My cousin and father couldn’t find the men – only an abandoned house. It was like a bad dream – but one that had really happened. On our way home, my cousin asked me if I would like to go to the police and report the crime. But in Kenya at that time, most rape cases were not reported, and many women had been abused one way or another. When my sister suggested I was lying, I was wounded so deeply that I could not bear the possibility of being publicly accused of lying in court. For me and my friend, there was no justice and no closure.

Before my living nightmare, I grew up in an upstanding Christian home, but I was an overweight, reserved child who preferred American rock music and reading an encyclopedia or atlas to more common Kenyan teen music and activities. Teased and bullied at school, I was already insecure. After my rape, the doctor’s embarrassing exam, and my parents’ heartbreak over my experience, I felt responsible for what had happened to me and my friend. I hated myself, but most of all I hated men. Even worse, the God I had known seemed to have left me at the time of my greatest need.

How could I move forward with life? I went off the rails, consumed by shame, fear, bitterness, and lack of trust in God and everyone else. I decided to do whatever I wanted: using men and letting them use me, but always keeping the ones who really cared at a distance. I could not face the possibility that someone I cared about would find out I was damaged goods.

Years passed and I lived in the United States and worked at the Washington National Cathedral. Participating in the activities of my unbelieving friends began to lose its luster and pleasure. Every day at work, I was struck by the beauty of light shining through the rose window. I felt the Lord beckoning me to come back to him, as if he were whispering in the beauty of that quiet cathedral. My heart began to change, and I craved closeness to God and his people. When my boss asked me to go to church with him, I agreed. I also learned that my grandmother was praying for me daily. Later I realized God had sustained me for years through her prayers.

After a few months visiting church, I started asking the Lord to give me Christian friends and sensed him moving me to Atlanta. While working at a gas station there, I encountered a drug dealer who used the gas station for his transactions. Because I stood in his way, he intended to kill me but God miraculously spared my life. After this close call, God had my full attention! After I moved to Houston, I began attending a Bible study, feeling like I was drinking the water of God’s goodness again after a long drought. His forgiveness of my wandering years gave me courage to forgive. When I announced my faith publicly through baptism, I knew it was a new day. God restored my fervor for his purposes and his people.

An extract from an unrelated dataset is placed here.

{"compound": "BaSrCrMoO6", "space_group": "F-43m", "method": "r²SCAN", "largest local moment [μ_B]": 2.23, "μ_0M [T]": 0.19, "spin polarization ratio at the Fermi energy (absolute value) [%]": 100, "energy of the lowest non-ferromagnetic order relative to the ferromagnetic state [meV per magnetic atom]": 136}
{"compound": "ScH3", "space_group": "R-3c", "method": "G0W0@r2SCAN", "calculated spin-orbit-corrected G0W0 minimum direct gap [eV]": 2.97, "calculated E_g,dir − E_g (G0W0+SOC) [eV]": 0.00}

I began to see myself like Naomi in the Bible, a woman who changed her name to “Mara,” meaning “bitter,” after she experienced the tragic loss of her husband and two sons. Like Naomi I had struggled for many years with the loss of hope and identity. I had defined myself by the nightmare of my youth: Unwanted, Unloved and Damaged.

But the Lord never gave me those names. In Ephesians he calls me “Beloved,” “Chosen,” and “Blameless in his sight.” Amazingly, I could even release the perpetrators who had so nonchalantly abused me years ago. If the Lord could change my life, I believe he could change theirs too. It would be false to say that experience was no longer a painful memory, but it had lost its power and bitterness. I’ll never understand why that night happened in my life, but now I can be sure that even on that fateful night, I was not alone. In this life, we are suspended between a fallen world and our home in heaven. Knowing this truth helps me understand who I am no matter what happens. Like Naomi, I can once again claim my real name:  Precious and Redeemed by Christ.